» **Exercise objective**
Transcribe exactly each line of the entries, from the opening line to the line with "RPBE predicts that CsGeF3", with both of those lines included.

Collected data
──────

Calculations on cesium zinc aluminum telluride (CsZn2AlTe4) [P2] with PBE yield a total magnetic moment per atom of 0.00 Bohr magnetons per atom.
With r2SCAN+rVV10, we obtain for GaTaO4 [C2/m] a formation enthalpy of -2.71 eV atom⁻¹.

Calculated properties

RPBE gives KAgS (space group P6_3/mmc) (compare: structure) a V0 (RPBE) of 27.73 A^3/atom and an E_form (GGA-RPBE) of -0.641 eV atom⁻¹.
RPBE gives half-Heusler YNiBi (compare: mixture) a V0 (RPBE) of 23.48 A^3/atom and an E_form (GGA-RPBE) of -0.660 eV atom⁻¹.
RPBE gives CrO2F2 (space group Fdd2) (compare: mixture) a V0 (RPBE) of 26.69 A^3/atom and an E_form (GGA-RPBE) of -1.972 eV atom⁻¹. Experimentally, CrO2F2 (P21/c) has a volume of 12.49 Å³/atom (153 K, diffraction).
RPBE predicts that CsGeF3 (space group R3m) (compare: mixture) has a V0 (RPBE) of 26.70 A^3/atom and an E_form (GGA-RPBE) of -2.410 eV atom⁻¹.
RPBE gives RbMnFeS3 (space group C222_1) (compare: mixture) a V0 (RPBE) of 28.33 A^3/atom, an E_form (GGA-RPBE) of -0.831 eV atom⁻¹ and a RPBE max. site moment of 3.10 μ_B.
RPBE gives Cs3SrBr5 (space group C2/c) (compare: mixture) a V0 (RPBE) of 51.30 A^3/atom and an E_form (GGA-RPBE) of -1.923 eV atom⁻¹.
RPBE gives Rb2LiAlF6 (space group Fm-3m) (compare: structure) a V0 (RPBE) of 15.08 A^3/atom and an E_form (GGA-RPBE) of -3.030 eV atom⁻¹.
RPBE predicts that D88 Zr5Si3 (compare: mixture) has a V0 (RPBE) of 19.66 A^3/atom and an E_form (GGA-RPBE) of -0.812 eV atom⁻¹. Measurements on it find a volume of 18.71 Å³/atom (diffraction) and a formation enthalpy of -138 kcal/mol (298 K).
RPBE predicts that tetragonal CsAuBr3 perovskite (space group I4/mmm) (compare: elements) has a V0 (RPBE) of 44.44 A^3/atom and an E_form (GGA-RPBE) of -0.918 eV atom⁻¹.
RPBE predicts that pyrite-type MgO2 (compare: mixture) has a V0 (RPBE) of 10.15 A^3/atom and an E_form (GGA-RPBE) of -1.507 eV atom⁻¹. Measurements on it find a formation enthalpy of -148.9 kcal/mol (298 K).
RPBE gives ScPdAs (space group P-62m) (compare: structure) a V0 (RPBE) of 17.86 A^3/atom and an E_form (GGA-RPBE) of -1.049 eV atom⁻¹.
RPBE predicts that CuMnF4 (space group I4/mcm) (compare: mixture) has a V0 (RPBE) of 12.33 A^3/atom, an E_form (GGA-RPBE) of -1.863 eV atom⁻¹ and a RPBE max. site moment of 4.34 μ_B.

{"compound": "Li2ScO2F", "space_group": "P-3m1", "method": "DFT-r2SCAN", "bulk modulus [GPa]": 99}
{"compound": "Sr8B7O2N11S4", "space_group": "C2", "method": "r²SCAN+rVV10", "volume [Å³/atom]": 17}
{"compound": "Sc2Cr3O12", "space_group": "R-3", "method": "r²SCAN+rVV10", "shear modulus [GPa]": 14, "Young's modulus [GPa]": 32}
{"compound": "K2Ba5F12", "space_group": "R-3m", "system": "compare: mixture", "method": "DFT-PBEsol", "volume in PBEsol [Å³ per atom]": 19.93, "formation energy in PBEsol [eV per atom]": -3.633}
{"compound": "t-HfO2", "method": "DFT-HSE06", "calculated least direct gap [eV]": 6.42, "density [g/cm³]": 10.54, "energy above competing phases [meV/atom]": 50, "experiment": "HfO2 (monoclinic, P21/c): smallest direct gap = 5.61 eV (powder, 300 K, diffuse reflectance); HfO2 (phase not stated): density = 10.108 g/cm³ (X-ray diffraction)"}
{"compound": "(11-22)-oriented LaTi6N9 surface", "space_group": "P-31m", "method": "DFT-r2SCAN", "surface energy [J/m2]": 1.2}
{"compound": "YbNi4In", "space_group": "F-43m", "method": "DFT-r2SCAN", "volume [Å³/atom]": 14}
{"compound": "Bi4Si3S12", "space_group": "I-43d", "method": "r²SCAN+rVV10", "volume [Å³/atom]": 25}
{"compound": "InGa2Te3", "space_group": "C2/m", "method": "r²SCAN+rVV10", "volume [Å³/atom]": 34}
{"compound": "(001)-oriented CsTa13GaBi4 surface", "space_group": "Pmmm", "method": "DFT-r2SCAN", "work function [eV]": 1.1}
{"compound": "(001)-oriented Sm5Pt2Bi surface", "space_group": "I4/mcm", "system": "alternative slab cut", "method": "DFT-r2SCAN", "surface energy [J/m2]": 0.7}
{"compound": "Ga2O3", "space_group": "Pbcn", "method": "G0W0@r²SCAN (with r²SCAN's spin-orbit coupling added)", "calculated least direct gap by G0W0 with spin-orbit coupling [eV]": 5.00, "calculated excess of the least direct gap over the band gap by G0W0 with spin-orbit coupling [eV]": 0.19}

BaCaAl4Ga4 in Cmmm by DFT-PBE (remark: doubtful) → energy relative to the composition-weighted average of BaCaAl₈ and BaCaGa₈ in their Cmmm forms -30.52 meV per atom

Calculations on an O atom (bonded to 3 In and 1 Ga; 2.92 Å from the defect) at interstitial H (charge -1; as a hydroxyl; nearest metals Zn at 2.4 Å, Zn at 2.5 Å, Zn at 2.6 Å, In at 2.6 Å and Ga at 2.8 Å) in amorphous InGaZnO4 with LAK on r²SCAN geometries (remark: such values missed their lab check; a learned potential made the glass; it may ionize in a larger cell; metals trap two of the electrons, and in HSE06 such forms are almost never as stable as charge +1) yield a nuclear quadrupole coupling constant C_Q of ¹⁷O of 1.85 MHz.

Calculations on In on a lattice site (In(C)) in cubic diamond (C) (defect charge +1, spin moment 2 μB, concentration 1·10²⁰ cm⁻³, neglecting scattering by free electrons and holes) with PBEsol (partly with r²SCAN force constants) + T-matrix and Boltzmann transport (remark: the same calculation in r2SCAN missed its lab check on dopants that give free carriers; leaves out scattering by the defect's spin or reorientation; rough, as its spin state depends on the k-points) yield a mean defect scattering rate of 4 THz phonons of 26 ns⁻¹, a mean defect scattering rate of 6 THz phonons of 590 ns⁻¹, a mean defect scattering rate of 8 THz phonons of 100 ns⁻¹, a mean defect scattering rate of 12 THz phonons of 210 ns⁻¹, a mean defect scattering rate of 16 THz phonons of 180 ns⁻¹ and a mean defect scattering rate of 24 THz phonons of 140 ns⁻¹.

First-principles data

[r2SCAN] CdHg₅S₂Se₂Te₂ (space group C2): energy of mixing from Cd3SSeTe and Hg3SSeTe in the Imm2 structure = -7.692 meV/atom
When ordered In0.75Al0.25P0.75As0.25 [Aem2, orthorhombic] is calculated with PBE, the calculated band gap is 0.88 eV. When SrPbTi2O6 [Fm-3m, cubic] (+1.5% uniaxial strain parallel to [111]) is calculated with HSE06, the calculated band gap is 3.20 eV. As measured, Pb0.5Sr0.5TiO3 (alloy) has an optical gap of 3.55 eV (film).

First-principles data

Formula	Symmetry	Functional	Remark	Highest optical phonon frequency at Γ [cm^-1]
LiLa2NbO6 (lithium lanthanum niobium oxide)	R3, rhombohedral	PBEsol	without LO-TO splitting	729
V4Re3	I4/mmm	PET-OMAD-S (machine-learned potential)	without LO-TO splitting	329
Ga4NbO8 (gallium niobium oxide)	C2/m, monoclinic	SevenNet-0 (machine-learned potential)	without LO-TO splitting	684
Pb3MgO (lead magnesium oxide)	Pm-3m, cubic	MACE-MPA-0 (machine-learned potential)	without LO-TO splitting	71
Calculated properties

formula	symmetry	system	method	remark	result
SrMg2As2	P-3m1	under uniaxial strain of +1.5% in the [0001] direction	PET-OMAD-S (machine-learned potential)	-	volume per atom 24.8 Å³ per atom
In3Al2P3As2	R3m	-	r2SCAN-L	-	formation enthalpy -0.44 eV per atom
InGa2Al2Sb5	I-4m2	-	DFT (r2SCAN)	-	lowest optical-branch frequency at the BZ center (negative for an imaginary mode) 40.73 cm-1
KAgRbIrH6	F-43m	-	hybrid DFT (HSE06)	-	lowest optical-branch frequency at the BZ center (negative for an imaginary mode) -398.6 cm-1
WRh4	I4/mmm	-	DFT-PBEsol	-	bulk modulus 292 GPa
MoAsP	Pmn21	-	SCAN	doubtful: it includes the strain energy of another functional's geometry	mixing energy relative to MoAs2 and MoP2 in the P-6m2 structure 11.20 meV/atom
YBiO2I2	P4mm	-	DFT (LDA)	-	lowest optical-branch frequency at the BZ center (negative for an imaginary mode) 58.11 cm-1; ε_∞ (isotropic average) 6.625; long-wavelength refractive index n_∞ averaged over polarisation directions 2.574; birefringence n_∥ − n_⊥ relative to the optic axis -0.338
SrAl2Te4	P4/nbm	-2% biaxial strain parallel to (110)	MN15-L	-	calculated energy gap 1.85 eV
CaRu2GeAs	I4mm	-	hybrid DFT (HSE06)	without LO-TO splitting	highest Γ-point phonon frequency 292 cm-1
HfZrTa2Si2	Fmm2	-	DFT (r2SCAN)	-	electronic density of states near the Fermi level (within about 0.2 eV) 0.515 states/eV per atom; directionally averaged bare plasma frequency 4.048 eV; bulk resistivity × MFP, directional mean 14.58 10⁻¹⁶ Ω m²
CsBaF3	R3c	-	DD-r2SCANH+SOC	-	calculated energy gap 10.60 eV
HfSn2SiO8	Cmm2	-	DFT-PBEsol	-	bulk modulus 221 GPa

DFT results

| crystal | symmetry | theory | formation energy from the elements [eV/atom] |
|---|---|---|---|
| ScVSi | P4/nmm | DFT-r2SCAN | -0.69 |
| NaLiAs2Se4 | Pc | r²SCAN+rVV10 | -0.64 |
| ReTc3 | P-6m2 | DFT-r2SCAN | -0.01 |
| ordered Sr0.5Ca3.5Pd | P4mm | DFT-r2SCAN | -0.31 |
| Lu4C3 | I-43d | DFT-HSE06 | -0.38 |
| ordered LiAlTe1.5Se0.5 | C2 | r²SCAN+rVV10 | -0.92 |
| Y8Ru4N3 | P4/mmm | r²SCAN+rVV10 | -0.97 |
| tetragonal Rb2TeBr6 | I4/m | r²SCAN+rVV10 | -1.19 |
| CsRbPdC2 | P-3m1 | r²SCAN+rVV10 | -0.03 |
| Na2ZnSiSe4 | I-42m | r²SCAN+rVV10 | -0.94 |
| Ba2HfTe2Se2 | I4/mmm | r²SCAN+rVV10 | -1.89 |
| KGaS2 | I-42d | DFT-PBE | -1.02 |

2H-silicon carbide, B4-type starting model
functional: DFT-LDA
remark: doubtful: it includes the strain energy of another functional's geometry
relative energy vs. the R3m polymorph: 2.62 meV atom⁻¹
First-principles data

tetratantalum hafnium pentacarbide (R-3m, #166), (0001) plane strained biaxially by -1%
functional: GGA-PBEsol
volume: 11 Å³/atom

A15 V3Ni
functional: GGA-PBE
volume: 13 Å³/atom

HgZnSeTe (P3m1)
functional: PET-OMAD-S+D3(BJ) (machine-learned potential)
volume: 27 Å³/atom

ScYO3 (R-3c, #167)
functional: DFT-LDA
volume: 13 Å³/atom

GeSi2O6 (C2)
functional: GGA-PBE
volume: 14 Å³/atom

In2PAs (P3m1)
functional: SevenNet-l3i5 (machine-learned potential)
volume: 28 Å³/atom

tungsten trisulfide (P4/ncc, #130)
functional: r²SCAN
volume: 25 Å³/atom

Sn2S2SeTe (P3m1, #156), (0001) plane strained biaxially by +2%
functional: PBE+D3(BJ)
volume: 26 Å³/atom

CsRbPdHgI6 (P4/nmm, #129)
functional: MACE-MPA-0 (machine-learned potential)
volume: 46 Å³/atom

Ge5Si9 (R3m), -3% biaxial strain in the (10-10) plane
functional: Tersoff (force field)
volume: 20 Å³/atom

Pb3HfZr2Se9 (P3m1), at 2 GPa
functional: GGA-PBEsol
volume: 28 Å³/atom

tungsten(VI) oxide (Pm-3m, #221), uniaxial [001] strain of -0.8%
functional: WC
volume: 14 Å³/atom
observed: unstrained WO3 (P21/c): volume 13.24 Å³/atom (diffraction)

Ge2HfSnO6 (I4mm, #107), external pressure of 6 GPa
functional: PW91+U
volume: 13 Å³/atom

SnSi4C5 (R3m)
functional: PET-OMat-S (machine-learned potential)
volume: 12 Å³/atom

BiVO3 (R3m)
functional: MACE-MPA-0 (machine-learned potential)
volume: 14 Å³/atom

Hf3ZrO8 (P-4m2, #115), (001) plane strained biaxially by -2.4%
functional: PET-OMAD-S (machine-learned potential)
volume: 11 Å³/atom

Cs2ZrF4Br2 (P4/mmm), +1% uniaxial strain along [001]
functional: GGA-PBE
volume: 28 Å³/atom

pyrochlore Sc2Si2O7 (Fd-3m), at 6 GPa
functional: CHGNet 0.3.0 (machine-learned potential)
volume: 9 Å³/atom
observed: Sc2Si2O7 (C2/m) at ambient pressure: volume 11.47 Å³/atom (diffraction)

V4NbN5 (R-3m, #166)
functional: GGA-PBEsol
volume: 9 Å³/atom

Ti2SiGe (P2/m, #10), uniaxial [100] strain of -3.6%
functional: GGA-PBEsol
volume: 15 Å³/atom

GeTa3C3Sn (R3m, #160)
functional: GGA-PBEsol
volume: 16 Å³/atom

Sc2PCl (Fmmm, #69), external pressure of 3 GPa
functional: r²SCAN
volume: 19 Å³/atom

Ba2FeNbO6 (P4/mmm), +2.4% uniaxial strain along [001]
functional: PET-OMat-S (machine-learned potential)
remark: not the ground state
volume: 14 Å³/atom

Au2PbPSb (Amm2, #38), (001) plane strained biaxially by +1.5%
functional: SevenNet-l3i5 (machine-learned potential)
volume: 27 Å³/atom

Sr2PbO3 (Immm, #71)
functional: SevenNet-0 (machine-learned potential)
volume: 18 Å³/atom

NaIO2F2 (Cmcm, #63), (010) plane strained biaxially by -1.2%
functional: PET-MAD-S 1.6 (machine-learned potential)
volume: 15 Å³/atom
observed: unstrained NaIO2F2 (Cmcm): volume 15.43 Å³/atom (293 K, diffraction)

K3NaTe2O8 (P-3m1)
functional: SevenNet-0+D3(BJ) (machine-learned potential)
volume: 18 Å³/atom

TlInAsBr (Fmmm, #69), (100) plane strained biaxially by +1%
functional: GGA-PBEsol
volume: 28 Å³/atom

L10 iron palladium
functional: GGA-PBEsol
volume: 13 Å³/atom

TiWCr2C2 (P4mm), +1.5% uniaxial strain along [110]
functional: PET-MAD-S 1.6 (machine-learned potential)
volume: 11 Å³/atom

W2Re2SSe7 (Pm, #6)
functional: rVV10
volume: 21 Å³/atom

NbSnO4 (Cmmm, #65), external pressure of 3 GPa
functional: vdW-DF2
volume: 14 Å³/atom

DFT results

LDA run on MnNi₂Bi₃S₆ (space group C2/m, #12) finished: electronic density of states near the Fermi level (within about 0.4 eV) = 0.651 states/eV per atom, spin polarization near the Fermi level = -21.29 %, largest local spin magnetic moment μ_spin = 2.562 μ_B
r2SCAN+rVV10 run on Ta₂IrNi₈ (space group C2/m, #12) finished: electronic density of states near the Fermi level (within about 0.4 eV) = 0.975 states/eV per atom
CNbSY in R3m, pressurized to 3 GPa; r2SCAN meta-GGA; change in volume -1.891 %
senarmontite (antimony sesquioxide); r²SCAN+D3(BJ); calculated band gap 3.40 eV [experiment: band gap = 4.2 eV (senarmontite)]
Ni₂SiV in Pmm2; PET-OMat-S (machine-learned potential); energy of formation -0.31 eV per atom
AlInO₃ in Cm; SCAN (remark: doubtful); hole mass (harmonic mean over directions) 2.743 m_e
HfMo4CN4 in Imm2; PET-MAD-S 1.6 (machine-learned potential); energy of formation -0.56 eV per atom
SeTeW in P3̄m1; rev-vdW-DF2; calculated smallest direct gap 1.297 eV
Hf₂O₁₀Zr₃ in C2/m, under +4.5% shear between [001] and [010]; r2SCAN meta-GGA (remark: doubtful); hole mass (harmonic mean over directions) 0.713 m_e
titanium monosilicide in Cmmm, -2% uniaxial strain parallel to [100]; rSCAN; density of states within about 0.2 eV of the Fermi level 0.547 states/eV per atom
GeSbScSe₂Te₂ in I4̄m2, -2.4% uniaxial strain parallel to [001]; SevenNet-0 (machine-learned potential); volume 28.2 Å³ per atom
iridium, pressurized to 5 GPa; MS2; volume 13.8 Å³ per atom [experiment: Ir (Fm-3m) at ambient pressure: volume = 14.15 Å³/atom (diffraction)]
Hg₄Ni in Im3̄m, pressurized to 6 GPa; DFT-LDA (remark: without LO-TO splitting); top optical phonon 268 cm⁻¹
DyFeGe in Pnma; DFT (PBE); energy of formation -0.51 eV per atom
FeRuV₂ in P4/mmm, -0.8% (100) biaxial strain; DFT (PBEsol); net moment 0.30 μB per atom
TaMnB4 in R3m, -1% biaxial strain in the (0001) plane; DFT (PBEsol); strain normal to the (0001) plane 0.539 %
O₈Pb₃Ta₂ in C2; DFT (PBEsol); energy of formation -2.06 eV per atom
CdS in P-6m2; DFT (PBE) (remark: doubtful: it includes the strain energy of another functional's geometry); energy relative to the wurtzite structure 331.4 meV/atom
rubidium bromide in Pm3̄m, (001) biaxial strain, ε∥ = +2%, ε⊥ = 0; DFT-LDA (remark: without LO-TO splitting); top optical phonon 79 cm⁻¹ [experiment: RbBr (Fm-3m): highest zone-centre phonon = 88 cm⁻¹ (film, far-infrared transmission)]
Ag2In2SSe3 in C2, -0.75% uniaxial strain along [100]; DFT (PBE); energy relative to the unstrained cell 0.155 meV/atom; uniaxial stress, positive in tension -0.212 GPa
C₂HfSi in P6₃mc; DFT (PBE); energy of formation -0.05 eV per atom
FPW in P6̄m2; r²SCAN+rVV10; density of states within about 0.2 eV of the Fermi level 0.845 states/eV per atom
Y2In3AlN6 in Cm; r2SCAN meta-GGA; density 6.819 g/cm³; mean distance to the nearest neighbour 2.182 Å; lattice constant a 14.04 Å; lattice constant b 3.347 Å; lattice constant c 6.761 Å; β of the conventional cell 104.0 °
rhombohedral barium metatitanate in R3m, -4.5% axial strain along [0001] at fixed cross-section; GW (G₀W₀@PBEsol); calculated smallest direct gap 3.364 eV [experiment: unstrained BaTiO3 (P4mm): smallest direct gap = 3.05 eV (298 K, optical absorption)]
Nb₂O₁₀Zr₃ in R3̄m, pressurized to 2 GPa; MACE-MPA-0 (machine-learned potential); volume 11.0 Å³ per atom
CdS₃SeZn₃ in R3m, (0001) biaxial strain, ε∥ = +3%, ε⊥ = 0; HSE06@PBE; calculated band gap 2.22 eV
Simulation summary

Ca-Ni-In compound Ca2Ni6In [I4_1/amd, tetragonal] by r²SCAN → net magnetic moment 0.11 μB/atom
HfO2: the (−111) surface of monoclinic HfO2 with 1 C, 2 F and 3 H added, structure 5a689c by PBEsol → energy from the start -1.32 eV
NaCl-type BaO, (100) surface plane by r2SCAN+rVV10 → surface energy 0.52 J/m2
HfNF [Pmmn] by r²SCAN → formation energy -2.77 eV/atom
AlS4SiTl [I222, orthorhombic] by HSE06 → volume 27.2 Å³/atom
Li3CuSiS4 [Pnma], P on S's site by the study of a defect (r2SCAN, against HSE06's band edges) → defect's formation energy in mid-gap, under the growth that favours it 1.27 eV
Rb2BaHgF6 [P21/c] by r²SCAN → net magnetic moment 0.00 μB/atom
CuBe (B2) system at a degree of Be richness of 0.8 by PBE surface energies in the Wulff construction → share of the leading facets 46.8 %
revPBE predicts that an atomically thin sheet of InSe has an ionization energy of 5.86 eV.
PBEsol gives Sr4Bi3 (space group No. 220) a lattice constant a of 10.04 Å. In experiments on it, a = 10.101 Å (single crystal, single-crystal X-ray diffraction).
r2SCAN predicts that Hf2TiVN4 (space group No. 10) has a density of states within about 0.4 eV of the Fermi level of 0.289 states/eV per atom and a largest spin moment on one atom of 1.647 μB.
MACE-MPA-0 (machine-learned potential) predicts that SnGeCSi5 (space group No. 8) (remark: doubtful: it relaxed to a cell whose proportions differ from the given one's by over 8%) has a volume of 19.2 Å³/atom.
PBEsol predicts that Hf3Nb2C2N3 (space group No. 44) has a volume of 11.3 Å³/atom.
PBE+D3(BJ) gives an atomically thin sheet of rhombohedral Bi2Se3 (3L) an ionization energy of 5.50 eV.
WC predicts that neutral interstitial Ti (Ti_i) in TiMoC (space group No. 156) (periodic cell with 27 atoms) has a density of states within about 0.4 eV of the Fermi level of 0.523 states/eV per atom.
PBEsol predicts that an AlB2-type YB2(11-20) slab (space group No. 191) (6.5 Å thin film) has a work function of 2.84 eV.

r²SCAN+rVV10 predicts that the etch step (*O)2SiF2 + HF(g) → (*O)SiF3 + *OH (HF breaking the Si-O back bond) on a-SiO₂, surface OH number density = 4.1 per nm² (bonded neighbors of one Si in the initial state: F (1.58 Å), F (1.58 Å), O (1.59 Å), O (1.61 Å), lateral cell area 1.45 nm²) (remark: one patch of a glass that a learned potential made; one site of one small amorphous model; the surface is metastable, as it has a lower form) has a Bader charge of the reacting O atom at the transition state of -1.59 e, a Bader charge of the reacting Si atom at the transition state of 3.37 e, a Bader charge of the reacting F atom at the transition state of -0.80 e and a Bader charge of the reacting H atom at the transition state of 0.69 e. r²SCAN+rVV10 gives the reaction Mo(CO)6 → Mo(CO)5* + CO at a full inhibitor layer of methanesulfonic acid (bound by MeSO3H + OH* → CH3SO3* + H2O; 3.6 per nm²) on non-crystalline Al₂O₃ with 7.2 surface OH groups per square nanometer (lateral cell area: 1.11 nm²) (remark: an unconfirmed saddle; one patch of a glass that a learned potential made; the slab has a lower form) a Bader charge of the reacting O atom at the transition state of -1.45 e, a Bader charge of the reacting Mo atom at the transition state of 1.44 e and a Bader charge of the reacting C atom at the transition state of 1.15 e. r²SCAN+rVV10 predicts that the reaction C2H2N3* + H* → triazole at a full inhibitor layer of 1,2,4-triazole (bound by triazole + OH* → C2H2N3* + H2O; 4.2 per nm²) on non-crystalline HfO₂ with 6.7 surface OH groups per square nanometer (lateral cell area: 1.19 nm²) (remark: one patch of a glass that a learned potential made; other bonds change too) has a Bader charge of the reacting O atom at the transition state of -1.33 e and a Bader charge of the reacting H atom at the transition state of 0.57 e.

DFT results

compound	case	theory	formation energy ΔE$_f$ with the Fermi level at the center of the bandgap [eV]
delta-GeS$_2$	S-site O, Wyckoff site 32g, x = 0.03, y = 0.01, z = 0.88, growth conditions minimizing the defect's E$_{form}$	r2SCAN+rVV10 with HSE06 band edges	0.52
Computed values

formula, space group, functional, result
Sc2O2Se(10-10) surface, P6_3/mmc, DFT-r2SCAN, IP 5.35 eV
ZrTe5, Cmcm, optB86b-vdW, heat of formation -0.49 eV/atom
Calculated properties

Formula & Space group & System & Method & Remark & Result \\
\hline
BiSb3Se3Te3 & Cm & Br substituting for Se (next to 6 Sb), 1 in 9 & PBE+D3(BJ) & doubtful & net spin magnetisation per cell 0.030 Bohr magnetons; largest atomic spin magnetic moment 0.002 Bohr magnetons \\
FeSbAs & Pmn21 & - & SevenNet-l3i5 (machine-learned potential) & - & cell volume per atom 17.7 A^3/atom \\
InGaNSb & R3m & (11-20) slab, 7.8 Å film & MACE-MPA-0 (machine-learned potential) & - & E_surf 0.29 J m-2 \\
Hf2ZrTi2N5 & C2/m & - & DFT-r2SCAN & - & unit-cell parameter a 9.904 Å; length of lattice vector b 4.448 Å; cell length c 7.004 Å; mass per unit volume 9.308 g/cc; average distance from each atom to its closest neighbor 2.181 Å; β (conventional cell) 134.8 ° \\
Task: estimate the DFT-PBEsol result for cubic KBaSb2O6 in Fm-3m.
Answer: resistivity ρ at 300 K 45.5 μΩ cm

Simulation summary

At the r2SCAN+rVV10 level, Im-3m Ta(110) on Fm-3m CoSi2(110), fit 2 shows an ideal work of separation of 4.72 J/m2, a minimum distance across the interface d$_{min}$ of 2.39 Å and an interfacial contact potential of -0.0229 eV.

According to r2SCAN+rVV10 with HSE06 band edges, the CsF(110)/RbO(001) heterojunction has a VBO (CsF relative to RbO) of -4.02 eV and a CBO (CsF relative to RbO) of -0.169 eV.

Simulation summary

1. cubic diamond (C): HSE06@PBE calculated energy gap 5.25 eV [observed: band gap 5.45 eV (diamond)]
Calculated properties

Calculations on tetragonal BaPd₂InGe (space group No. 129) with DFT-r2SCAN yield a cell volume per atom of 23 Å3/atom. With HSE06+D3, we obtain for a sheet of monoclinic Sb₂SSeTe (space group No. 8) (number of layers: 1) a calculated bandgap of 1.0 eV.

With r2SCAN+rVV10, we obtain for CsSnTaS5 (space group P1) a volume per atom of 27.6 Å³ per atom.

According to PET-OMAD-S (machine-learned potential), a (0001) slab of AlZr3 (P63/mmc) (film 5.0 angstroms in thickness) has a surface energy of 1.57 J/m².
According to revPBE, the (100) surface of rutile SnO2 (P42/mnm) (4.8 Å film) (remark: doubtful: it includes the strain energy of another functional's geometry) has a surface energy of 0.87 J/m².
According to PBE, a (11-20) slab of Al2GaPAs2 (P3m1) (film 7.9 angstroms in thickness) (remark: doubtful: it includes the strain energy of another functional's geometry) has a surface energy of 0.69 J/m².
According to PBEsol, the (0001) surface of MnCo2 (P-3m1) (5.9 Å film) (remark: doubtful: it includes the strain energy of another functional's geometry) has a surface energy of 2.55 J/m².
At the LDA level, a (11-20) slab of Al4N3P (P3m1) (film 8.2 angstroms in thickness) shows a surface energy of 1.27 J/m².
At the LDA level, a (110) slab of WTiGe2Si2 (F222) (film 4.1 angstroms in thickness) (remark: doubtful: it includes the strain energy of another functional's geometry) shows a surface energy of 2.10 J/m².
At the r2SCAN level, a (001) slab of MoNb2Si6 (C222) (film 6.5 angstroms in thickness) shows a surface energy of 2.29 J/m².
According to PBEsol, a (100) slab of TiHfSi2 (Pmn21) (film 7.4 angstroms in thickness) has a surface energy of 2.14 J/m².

──────

» **Exercise solution**
Calculations on cesium zinc aluminum telluride (CsZn2AlTe4) [P2] with PBE yield a total magnetic moment per atom of 0.00 Bohr magnetons per atom.
With r2SCAN+rVV10, we obtain for GaTaO4 [C2/m] a formation enthalpy of -2.71 eV atom⁻¹.

Calculated properties

RPBE gives KAgS (space group P6_3/mmc) (compare: structure) a V0 (RPBE) of 27.73 A^3/atom and an E_form (GGA-RPBE) of -0.641 eV atom⁻¹.
RPBE gives half-Heusler YNiBi (compare: mixture) a V0 (RPBE) of 23.48 A^3/atom and an E_form (GGA-RPBE) of -0.660 eV atom⁻¹.
RPBE gives CrO2F2 (space group Fdd2) (compare: mixture) a V0 (RPBE) of 26.69 A^3/atom and an E_form (GGA-RPBE) of -1.972 eV atom⁻¹. Experimentally, CrO2F2 (P21/c) has a volume of 12.49 Å³/atom (153 K, diffraction).
RPBE predicts that CsGeF3 (space group R3m) (compare: mixture) has a V0 (RPBE) of 26.70 A^3/atom and an E_form (GGA-RPBE) of -2.410 eV atom⁻¹.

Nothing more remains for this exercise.